When you hear the name Willie Vasquez most people think of Southwest Voter Registration and Education Project(SVREP) and Su Voto Es Su Voz. Both attributed to Willie Velasquez. Willie was much more than that. First there was Lambda Gamma and then MAYO (Mexican American Youth Organization).
Being a true West Sider from San Antonio, Willie Velasquez’s mother wanted him to get a good education, something she did not feel he was going to get by going to a public school. So, she sent him to Catholic schools elementary, high school and St. Mary’s University. The education gave him a strong conservative catholic foundation which would contradict his activist’s tendencies in later years.
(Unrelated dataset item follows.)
DFT results

Task: estimate the ωB97M(2) with measured sublimation enthalpies result for IrH(PF3)4(g) + 1/4 HCHO(g) → Ir(s) + 4 PF3(g) + 1/4 CH4(g) + 1/4 H2O(g) (remark: the same calculation in ωB97M-V missed its lab check).
Answer: change in enthalpy on reaction, ΔH, at 298 K 2.53 eV

Q: What does DLPNO-CCSD(T)/CBS//B3LYP-D4 plus ωB97M-V/SMD solvation give for the aqueous cleavage of the Si-Si bond of Si(OH)3-SiH3 (a cluster model of silicon) by water (2 further explicit waters, in pure water, associative path) (remark: this method missed its lab check)?
A: The relative Gibbs energy of the pre-reactive complex (25 °C, separated reactants as zero) is 17.3 kJ/mol, the free energy of intermediate 1 (adduct) at 25 °C with respect to the separated reactants is 107.8 kJ/mol, the ΔG(IM2) relative to isolated reactants (adduct, T = 25 °C) is 74.3 kJ/mol, the Gibbs energy of the third transition state relative to the separated reactants (Si-Si breaks, 25 °C) is 110.3 kJ/mol and the G_rel of the product complex (25 °C, reference: infinitely separated reactants) is -96.7 kJ/mol.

St Mary’s was the first experience Willie found out that being Mexican American was a negative when applying for admission to St. Mary’s fraternities. To be accepted, you had to be the right kind of Mexican. That meant, money, family and sophistication. So, he founded a group called “loscaballeros”. It took three times, but the group was finally accepted as a fraternity at the university.
Willie’s dream was to be a diplomat. That was his vision. The Filipino grape workers went on strike first. They asked Mexican grape workers to join them. On Sep 16, 1965 led by Cesar Chavez and Dolores Huerta the huelga started. This changed Willie’s world view. He very much knew what the grape owners were doing. Anyone that joined the strike was red and scabs and undocumented workers were hired to replace them. But it was when the strike came to South Texas that it became personal. Texas farm workers were getting paid half of what they were getting paid in California.
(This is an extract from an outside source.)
Computed values

As measured, unstrained CdTe (zinc blende, F-43m) has a hole mobility of 100 cm²/(V s) (approximate). As measured, unstrained CdTe (zincblende, F-43m) has an electron mobility of 1050 cm²/(V s) (300 K, high purity). PBEsol on HSE06 bands + SOC gives zinc blende CdTe (uniaxial strain ε = +1% along [111]) an electron mobility averaged over all directions at 300 K of 1199 cm² V⁻¹ s⁻¹, a longitudinal electron mobility (parallel to stress, 300 K) of 1202 cm² V⁻¹ s⁻¹, a mean transverse electron mobility (⊥ to the loading axis, 300 K) of 1197 cm² V⁻¹ s⁻¹, a 300 K hole mobility μ$_{p}$, avg. over crystal directions of 99.12 cm² V⁻¹ s⁻¹, a hole mobility parallel to the applied stress at 300 K of 66.63 cm² V⁻¹ s⁻¹ and an average μ$_{h}$ normal to the stress axis at 300 K of 115.4 cm² V⁻¹ s⁻¹.
mBEEF predicts that MgAl$_{2}$GeN$_{4}$ in Pm has a directionally averaged hole effective mass (harmonic mean) of 1.198 mₑ.
HSE12 gives Sr$_{2}$CrNbO$_{6}$ in C2/m (remark: not the ground state) a lowest zone-center optical phonon frequency (negative if imaginary) of 28.06 cm^-1.
r²SCAN gives ZrZnBi in I4/mmm a volume per atom of 22.8 Å³/atom.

Governor John Connally, a Democrat, refused to intervene and ask for a minimum wage in Texas. Willie felt the grass roots was the answer and that the answer was in voting. The answer was registering people to vote and getting them to vote. MAYO was the grass roots organization and political arm. MAYO was an agent of change.
Much went into creation of the SVREP. Unfortunately, Willie died at a very early age. We must now ask ourselves this question, “Was Willie Velasquez’ efforts in vain? Did the ship sail and hit the doldrums? Willie believed that you had to put pressure on politicians to do their job well and represent the people that voted them into office.